Imperialist policies, state-directed terrorism, and the self-interest of multi-national corporations conspire against that right. But Cuba’s struggle in defense of its sovereignty continues. U. S. dealings with the Bacardi Company, which sells Havana Club rum in the United States, is a case in point.
In January 2016, the U.S. Patent and Trademark Office weighed in on determining ownership rights of the brand’s trademark and decided against Bacardi. The United States was acknowledging that only the Arechabala family, not Bacardi, had been producing Havana Club in Cuba, beginning in 1934.
When Cuba’s revolutionary government nationalized their company, the Arechabala family stopped rum production and exited Cuba. Its Havana Club trademark rights lapsed in that process. Later the Cuban government asserted its rights to the trademark, and in 1976 resumed production and worldwide sales. It did so as a joint venture with the Pernod Ricard company of France, more precisely with Pernod Ricard’s affiliate Cubaexport. The U. S. economic blockade prevents Cubaexport from marketing Havana Club in the United States.
Another shoe was waiting to drop. Prior to the victory of the Cuban Revolution, the Bacardi Company also produced rum in Cuba. Its facilities in Cuba were also nationalized and Bacardi’s owners decamped. Now Bacardi, founded in Cuba, is the world’s largest privately owned – spirits manufacturer, with 30 distilleries located in many countries.
Bacardi asserts a claim on the Havana Club trademark on the strength of the Arechabala family having handed over trademark rights and the recipe. In 1994 Bacardi applied for U. S. recognition of its ownership of the Havana Club trademark. And with approval from the Arechabala family, it began marketing Havana Club rum in the United States, the rum actually being produced in Puerto Rico.
In 2006 Cuba sought U.S. recognition of Cubaexport’s claim on trade mark rights for Havana Club. A legal battle ensued that ended in 2012 with a Supreme Court ruling in Bacardi’s favor. Yet Cubaexport persisted, and in January the U. S. Patent and Trademark Office ruled in favor of Cuba. Bacardi, of course, is not giving up its fight.

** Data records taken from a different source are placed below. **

Relaxed structures: Cmcm ScGe2(021) on I-42d AgGaS2(101)

3 cells of ScGe2(021) on 3 of AgGaS2(101), with [3-12] along [1-3-1]; the film is strained by +2.7% and +1.7% in the plane and −0.8% along its normal. The learned potential PET-MAD placed the film on the substrate, for up to three pairs of terminations. DFT then relaxed up to 6 Å on each side of the interface, with the rest of the substrate held and the rest of the film rigid, and the same atoms of each slab alone.

The interface (30 Ag, 30 Ga, 48 Ge, 60 S and 24 Sc atoms), relaxed in r2SCAN+rVV10:
192
Lattice="8.6019 5.9002 0 -8.6019 5.9002 0 0 0 51.2" pbc="T T F"
S -1.351 3.413 6.843
S 4.384 3.413 6.843
S 1.516 9.313 6.843
S 1.589 1.16 7.639
S -1.278 7.06 7.639
S 4.456 7.06 7.639
Ga -6.075 5.062 7.854
Ga -0.341 5.062 7.854
Ga 5.394 5.062 7.854
Ga -2.862 2.864 8.409
Ga 2.873 2.864 8.409
Ga 0.006 8.764 8.409
S -4.18 4.713 8.969
S 1.555 4.713 8.969
S -1.312 10.613 8.969
Ag 0.126 0.816 9.678
Ag -2.741 6.716 9.678
Ag 2.994 6.716 9.678
S -1.677 2.475 10.348
S -4.544 8.375 10.348
S 1.191 8.375 10.348
Ag -5.741 4.291 10.941
Ag -0.007 4.291 10.941
Ag 5.728 4.291 10.941
S -7.168 6.229 11.796
S -1.434 6.229 11.796
S 4.301 6.229 11.796
Ga -2.867 2.046 12.232
Ga 2.867 2.046 12.232
Ga 0 7.947 12.232
S -4.084 3.87 12.859
S 1.651 3.87 12.859
S -1.216 9.77 12.859
Ga -2.867 5.693 13.485
Ga 2.867 5.693 13.485
Ga 0 11.593 13.485
S -1.434 1.511 13.922
S -4.301 7.411 13.922
S 1.434 7.411 13.922
Ag 0 3.44 14.738
Ag -2.867 9.34 14.738
Ag 2.867 9.34 14.738
S -7.386 5.263 15.365
S -1.651 5.263 15.365
S 4.084 5.263 15.365
Ag -5.735 7.087 15.991
Ag 0 7.087 15.991
Ag 5.735 7.087 15.991
S -4.301 3.115 16.808
S 1.434 3.115 16.808
S -1.434 9.015 16.808
Ga -2.867 4.833 17.244
Ga 2.867 4.833 17.244
Ga 0 10.733 17.244
S -4.084 6.657 17.871
S 1.651 6.657 17.871
S 7.386 6.657 17.871
Ga 0 2.58 18.497
Ga -2.867 8.48 18.497
Ga 2.867 8.48 18.497
S -1.434 4.298 18.934
S 4.301 4.298 18.934
S 1.434 10.198 18.934
Ag -5.735 6.227 19.75
Ag 0 6.227 19.75
Ag 5.735 6.227 19.75
S 1.216 2.15 20.377
S -1.651 8.05 20.377
S 4.084 8.05 20.377
Ag -2.867 3.973 21.003
Ag 2.867 3.973 21.003
Ag 0 9.873 21.003
S -4.301 5.902 21.819
S 1.434 5.902 21.819
S 7.168 5.902 21.819
Ga 0 1.72 22.256
Ga -2.867 7.62 22.256
Ga 2.867 7.62 22.256
S -1.217 3.543 22.883
S 4.518 3.543 22.883
S 1.651 9.443 22.883
Ga -5.735 5.367 23.509
Ga 0 5.367 23.509
Ga 5.735 5.367 23.509
S 1.434 1.184 23.946
S -1.434 7.085 23.946
S 4.301 7.085 23.946
Ag -2.867 3.113 24.762
Ag 2.867 3.113 24.762
Ag 0 9.014 24.762
S -4.518 4.937 25.389
S 1.216 4.937 25.389
S 6.951 4.937 25.389
Ag -2.792 6.691 26.041
Ag 2.903 6.724 26.015
Ag 0.055 0.839 26.084
S -4.283 8.614 26.797
S 1.48 8.654 26.768
S -1.479 2.725 26.944
Ga 5.757 4.436 27.231
Ga -0.013 4.454 27.243
Ga -5.725 4.487 27.277
S 4.564 6.286 27.86
S -1.238 6.247 27.955
S -7 6.234 28.061
Ga 2.921 2.146 28.51
Ga 0.093 8.042 28.485
Ga -2.949 2.238 28.669
S 1.544 3.942 28.846
S -1.316 9.856 28.821
S -4.331 4.04 29.045
Ag 3.307 5.628 29.894
S 1.408 7.376 30.208
Ag -2.495 5.678 30.255
S -4.279 7.662 30.339
Ag -0.046 11.713 30.262
Ag -0.247 3.714 30.612
Ag 2.026 9.805 30.62
S -2.126 1.832 30.791
Ag 5.459 4.034 30.875
Ge 0.921 1.754 31.8
Ge -0.51 5.851 31.932
Ge -0.598 9.658 31.927
Ge 3.519 5.615 32.384
Ge -5.263 7.665 32.489
Ge -5.011 3.755 32.597
Sc -2.24 3.612 32.843
Sc 6.382 5.901 32.856
Sc 1.309 7.71 32.919
Sc -2.313 7.711 32.981
Sc 1.399 3.997 33.303
Sc -7.189 5.476 33.289
Ge 4.356 7.571 33.843
Ge 4.348 3.776 33.89
Ge -4.189 5.724 33.875
Ge -0.456 1.782 34.01
Ge -0.898 5.707 34.388
Ge -0.761 9.68 34.361
Ge 1.671 1.776 35.243
Ge 1.558 5.831 35.237
Ge 1.628 9.548 35.226
Ge -3.394 3.74 35.635
Ge 5.206 5.747 35.659
Ge -3.467 7.709 35.681
Sc -0.512 3.699 36.296
Sc 8.086 5.749 36.303
Sc -0.583 7.699 36.279
Sc 3.17 3.775 36.548
Sc -5.41 5.695 36.54
Sc 3.186 7.68 36.596
Ge -2.517 1.787 37.271
Ge -2.517 5.72 37.271
Ge -2.517 9.654 37.271
Ge 1.012 1.774 37.663
Ge 1.012 5.708 37.663
Ge 1.012 9.641 37.663
Ge -5.215 3.754 38.572
Ge 3.387 5.721 38.572
Ge -5.215 7.688 38.572
Ge -1.694 3.759 38.962
Ge 6.908 5.726 38.962
Ge -1.694 7.692 38.962
Sc 1.182 3.747 39.635
Sc -7.42 5.714 39.635
Sc 1.182 7.68 39.635
Sc 4.895 3.751 39.93
Sc -3.707 5.718 39.93
Sc 4.895 7.685 39.93
Ge -0.822 1.786 40.565
Ge -0.822 5.72 40.565
Ge -0.822 9.653 40.565
Ge 2.639 5.716 41.049
Ge -5.963 7.683 41.049
Ge 2.639 9.649 41.049
Ge -3.6 3.752 41.953
Ge 5.002 5.719 41.953
Ge -3.6 7.686 41.953
Ge 0.045 3.753 42.422
Ge 0.045 7.686 42.422
Ge 0.045 11.62 42.422
Sc 3.069 3.75 43.056
Sc -5.533 5.717 43.056
Sc 3.068 7.683 43.056
Sc -1.913 1.785 43.268
Sc -1.913 5.718 43.268
Sc -1.913 9.652 43.268
Ge 1.011 1.783 43.729
Ge 1.011 5.717 43.729
Ge 1.011 9.65 43.729
Ge -3.714 3.749 44.384
Ge 4.888 5.716 44.384
Ge -3.714 7.683 44.384

The strained slab of Cmcm ScGe2(021) alone (48 Ge and 24 Sc atoms), relaxed in r2SCAN+rVV10:
72
Lattice="8.6019 5.9002 0 -8.6019 5.9002 0 0 0 25.6" pbc="T T F"
Ge -0.444 1.767 6.577
Ge -0.444 5.701 6.577
Ge -0.444 9.634 6.577
Ge -5.223 3.732 7.247
Ge 3.379 5.699 7.247
Ge -5.224 7.666 7.248
Sc -2.193 3.733 7.58
Sc 6.409 5.7 7.58
Sc -2.193 7.667 7.58
Sc 1.31 3.735 7.888
Sc -7.292 5.702 7.888
Sc 1.31 7.668 7.888
Ge 4.481 3.732 8.429
Ge -4.121 5.699 8.428
Ge 4.481 7.666 8.428
Ge -0.636 1.767 9.005
Ge -0.636 5.7 9.005
Ge -0.636 9.634 9.005
Ge 1.725 1.769 9.883
Ge 1.724 5.703 9.883
Ge 1.725 9.636 9.883
Ge -3.446 3.741 10.311
Ge 5.156 5.707 10.311
Ge -3.446 7.674 10.311
Sc -0.528 3.733 10.991
Sc 8.074 5.7 10.991
Sc -0.528 7.667 10.991
Sc 3.194 3.737 11.268
Sc -5.408 5.704 11.268
Sc 3.194 7.671 11.268
Ge -2.505 1.773 11.959
Ge -2.505 5.707 11.959
Ge -2.505 9.64 11.959
Ge 1.024 1.761 12.35
Ge 1.024 5.694 12.35
Ge 1.024 9.628 12.35
Ge -5.203 3.741 13.26
Ge 3.399 5.707 13.26
Ge -5.203 7.674 13.26
Ge -1.682 3.745 13.649
Ge 6.92 5.712 13.649
Ge -1.682 7.679 13.649
Sc 1.194 3.733 14.322
Sc -7.408 5.7 14.322
Sc 1.194 7.667 14.322
Sc 4.907 3.738 14.617
Sc -3.695 5.704 14.617
Sc 4.907 7.671 14.617
Ge -0.81 1.772 15.252
Ge -0.81 5.706 15.252
Ge -0.81 9.639 15.252
Ge 2.651 5.702 15.736
Ge -5.951 7.669 15.736
Ge 2.651 9.636 15.736
Ge -3.588 3.739 16.64
Ge 5.014 5.705 16.64
Ge -3.588 7.672 16.64
Ge 0.057 3.739 17.109
Ge 0.057 7.673 17.109
Ge 0.057 11.606 17.109
Sc 3.08 3.736 17.743
Sc -5.521 5.703 17.743
Sc 3.081 7.67 17.743
Sc -1.901 1.771 17.955
Sc -1.901 5.705 17.955
Sc -1.901 9.638 17.955
Ge 1.023 1.77 18.416
Ge 1.023 5.703 18.416
Ge 1.023 9.637 18.416
Ge -3.702 3.736 19.071
Ge 4.9 5.702 19.071
Ge -3.702 7.669 19.071

The interface (30 Ag, 30 Ga, 48 Ge, 60 S and 24 Sc atoms), relaxed in r2SCAN+rVV10:
192
Lattice="8.6019 5.9002 0 -8.6019 5.9002 0 0 0 51.2" pbc="T T F"
S -4.865 5.686 6.848
S 0.87 5.686 6.848
S 6.604 5.686 6.848
Ag -3.048 4.28 7.309
Ag 2.686 4.28 7.309
Ag -0.181 10.181 7.309
Ag -0.281 1.109 8.092
Ag -3.148 7.009 8.092
Ag 2.586 7.009 8.092
S -1.318 3.369 8.622
S 4.417 3.369 8.622
S 1.549 9.27 8.622
Ga -5.654 5.209 8.886
Ga 0.08 5.209 8.886
Ga 5.815 5.209 8.886
S -6.923 6.991 9.613
S -1.188 6.991 9.613
S 4.547 6.991 9.613
Ga -2.871 2.936 10.266
Ga 2.863 2.936 10.266
Ga -0.004 8.836 10.266
S -4.309 4.65 10.683
S 1.426 4.65 10.683
S -1.441 10.55 10.683
Ag 0.019 0.664 11.487
Ag -2.848 6.564 11.487
Ag 2.886 6.564 11.487
S -1.651 2.476 12.13
S -4.518 8.376 12.13
S 1.216 8.376 12.13
Ag -5.735 4.3 12.756
Ag 0 4.3 12.756
Ag 5.735 4.3 12.756
S -7.168 6.229 13.573
S -1.434 6.229 13.573
S 4.301 6.229 13.573
Ga -2.867 2.046 14.009
Ga 2.867 2.046 14.009
Ga 0 7.947 14.009
S -4.084 3.87 14.636
S 1.651 3.87 14.636
S -1.216 9.77 14.636
Ga -2.867 5.693 15.262
Ga 2.867 5.693 15.262
Ga 0 11.593 15.262
S -1.434 1.511 15.699
S -4.301 7.411 15.699
S 1.434 7.411 15.699
Ag 0 3.44 16.515
Ag -2.867 9.34 16.515
Ag 2.867 9.34 16.515
S -7.386 5.263 17.142
S -1.651 5.263 17.142
S 4.084 5.263 17.142
Ag -5.735 7.087 17.768
Ag 0 7.087 17.768
Ag 5.735 7.087 17.768
S -4.301 3.115 18.585
S 1.434 3.115 18.585
S -1.434 9.015 18.585
Ga -2.867 4.833 19.021
Ga 2.867 4.833 19.021
Ga 0 10.733 19.021
S -4.084 6.657 19.648
S 1.651 6.657 19.648
S 7.386 6.657 19.648
Ga 0 2.58 20.274
Ga -2.867 8.48 20.274
Ga 2.867 8.48 20.274
S -1.434 4.298 20.711
S 4.301 4.298 20.711
S 1.434 10.198 20.711
Ag -5.735 6.227 21.527
Ag 0 6.227 21.527
Ag 5.735 6.227 21.527
S 1.216 2.15 22.154
S -1.651 8.05 22.154
S 4.084 8.05 22.154
Ag -2.867 3.973 22.78
Ag 2.867 3.973 22.78
Ag 0 9.873 22.78
S -4.301 5.902 23.597
S 1.434 5.902 23.597
S 7.168 5.902 23.597
Ga 0 1.72 24.033
Ga -2.867 7.62 24.033
Ga 2.867 7.62 24.033
S -1.217 3.543 24.66
S 4.518 3.543 24.66
S 1.651 9.443 24.66
Ga -5.735 5.367 25.286
Ga 0 5.367 25.286
Ga 5.735 5.367 25.286
S 1.439 1.19 25.721
S -1.427 7.085 25.713
S 4.222 7.007 25.752
Ag -3.041 3.111 26.363
Ag -0.101 9.082 26.477
Ag 2.82 3.153 26.573
S -4.485 5.01 27.124
S 6.999 5.075 27.16
S 1.146 4.968 27.262
Ag -2.796 6.823 27.804
Ag 0.166 0.946 27.914
Ag 2.921 6.706 27.945
S -1.525 2.76 28.37
S 1.433 8.716 28.461
S -4.237 8.734 28.58
Ga -5.718 4.493 28.976
Ga -0.313 4.574 28.973
Ga 5.729 4.583 28.971
S -6.72 6.416 29.686
S 4.485 6.251 29.835
S -1.307 6.437 29.84
Ga -2.797 2.232 30.186
Ga 0.212 8.109 30.305
S -4.114 4.119 30.523
Ga -4.849 7.763 30.609
S -1.25 9.981 30.634
S 0.366 3.804 31.076
Ge 2.585 4.009 31.679
Ge 2.035 7.788 31.922
Ge -6.606 5.924 32.096
Ge -2.797 9.789 32.51
Ge -2.694 1.96 32.578
Ge -2.896 5.983 32.624
Sc 0.1 5.797 32.819
Sc 0.146 2.028 32.966
Sc 0.133 9.877 32.975
Sc -4.908 3.876 33.075
Sc 3.811 6.003 33.105
Sc -4.825 7.816 33.302
Ge 6.764 5.885 33.839
Ge -1.742 7.896 33.84
Ge -1.829 3.93 33.886
Ge 1.799 3.956 34.142
Ge 1.531 7.825 34.333
Ge -7.341 5.94 34.603
Ge 4.041 3.974 35.202
Ge -4.758 5.831 35.199
Ge 3.952 7.856 35.185
Ge -1.088 1.998 35.71
Ge -1.057 5.883 35.659
Ge -1.055 9.781 35.692
Sc 1.866 2.057 36.295
Sc 1.837 5.874 36.284
Sc 1.84 9.765 36.282
Sc -3.084 3.948 36.539
Sc 5.592 5.913 36.51
Sc -3.043 7.826 36.497
Ge -0.121 3.929 37.249
Ge 8.481 5.896 37.249
Ge -0.121 7.862 37.249
Ge 3.408 3.941 37.64
Ge -5.194 5.908 37.64
Ge 3.408 7.875 37.64
Ge -2.819 1.961 38.55
Ge -2.819 5.895 38.55
Ge -2.819 9.828 38.55
Ge 0.702 1.957 38.94
Ge 0.702 5.89 38.94
Ge 0.702 9.824 38.94
Sc -5.024 3.936 39.613
Sc 3.578 5.902 39.613
Sc -5.024 7.869 39.613
Sc -1.311 3.931 39.908
Sc 7.291 5.898 39.908
Sc -1.311 7.865 39.908
Ge 1.574 3.93 40.542
Ge -7.028 5.896 40.542
Ge 1.574 7.863 40.542
Ge 5.036 3.933 41.026
Ge -3.566 5.9 41.026
Ge 5.036 7.867 41.026
Ge -1.203 1.964 41.931
Ge -1.203 5.897 41.931
Ge -1.203 9.831 41.931
Ge 2.441 1.963 42.4
Ge 2.441 5.896 42.4
Ge 2.441 9.83 42.4
Sc -3.137 3.933 43.034
Sc 5.465 5.899 43.034
Sc -3.137 7.866 43.034
Sc 0.484 3.931 43.246
Sc -8.118 5.897 43.246
Sc 0.484 7.864 43.246
Ge 3.408 3.932 43.707
Ge -5.194 5.899 43.707
Ge 3.408 7.866 43.707
Ge -1.317 1.967 44.362
Ge -1.317 5.9 44.362
Ge -1.317 9.834 44.362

There’s more to the Havana Club story; the prime source is “Bacardi: The Hidden War” (Pluto Press, 2002). According to Hernando Calvo Ospina, the book’s author, “Bacardi-Martini’s (formerly Bacardi) efforts fundamentally have been aimed at wresting the Havana Club brand from its owners who had registered the brand name in five countries. [And yet f]our years prior to the Revolution’s triumph, the Arechabala family did not re-register the brand name in Spain or the Dominican Republic … and the name passed into what is known as the public domain.”
Crucially, Calvo Ospina portrays Bacardi as manipulating U. S. legislative policies against Cuba for the sake of corporate profit. Within the context of intensified sanctions under the U. S. blockade against Cuba, Bacardi joined forces with the ultra-right wing Cuban American National Foundation to pursue a strategy aimed at obstructing any U. S. rapprochement with Cuba. Bacardi lavished political favor upon anti-Castro candidates of both major U. S. political parties, and the company’s lawyers helped shape the Helms-Burton Law of 1996. Bacardi also funded lobbyists to assure its passage.
That legislation reinforced old ties between Batista henchmen, rightwing extremists, and radical ideologues who had waged war against Cuba for years in violation of international norms. The Helms-Burton Law codified into law what had been administrative regulations and the blockade gained new visibility as an issue within U. S. domestic politics.
And former owners of Cuban factories, land and industry- in this case the Bacardi Company -acquired an instrument enabling them to sue for compensation for property that had been legally nationalized in Cuba, even though the U.S. government had turned down the Cuban government’s offer to provide compensation.
Florida politicians of both parties who talk about “protections” for intellectual property rights, the Havana Club trademark, for example, have in effect been employing code language for extending the blockade. Meanwhile the Bacardi-Martini Company profits from its 50 percent market share of rum sales in the United States. Its appropriation of a trade mark belonging in part to the Cuban government violates Cuba sovereignty, which the Cuban people haven’t yet surrendered.
Bacardi is a multi-national entity, not a U. S. corporation. Its headquarters are in Bermuda, a tax-free haven for corporate profits. The hold that a “stateless” company exerts on U. S. politicians exemplifies the contradictions cluttering the history of U. S.-Cuba relations. As one way to resolve some of them, it would seem appropriate now to enable Cuba to use U. S. dollars for its commercial transactions and now to extend U.S. financial credit to Cuba for two-way trade with the United States.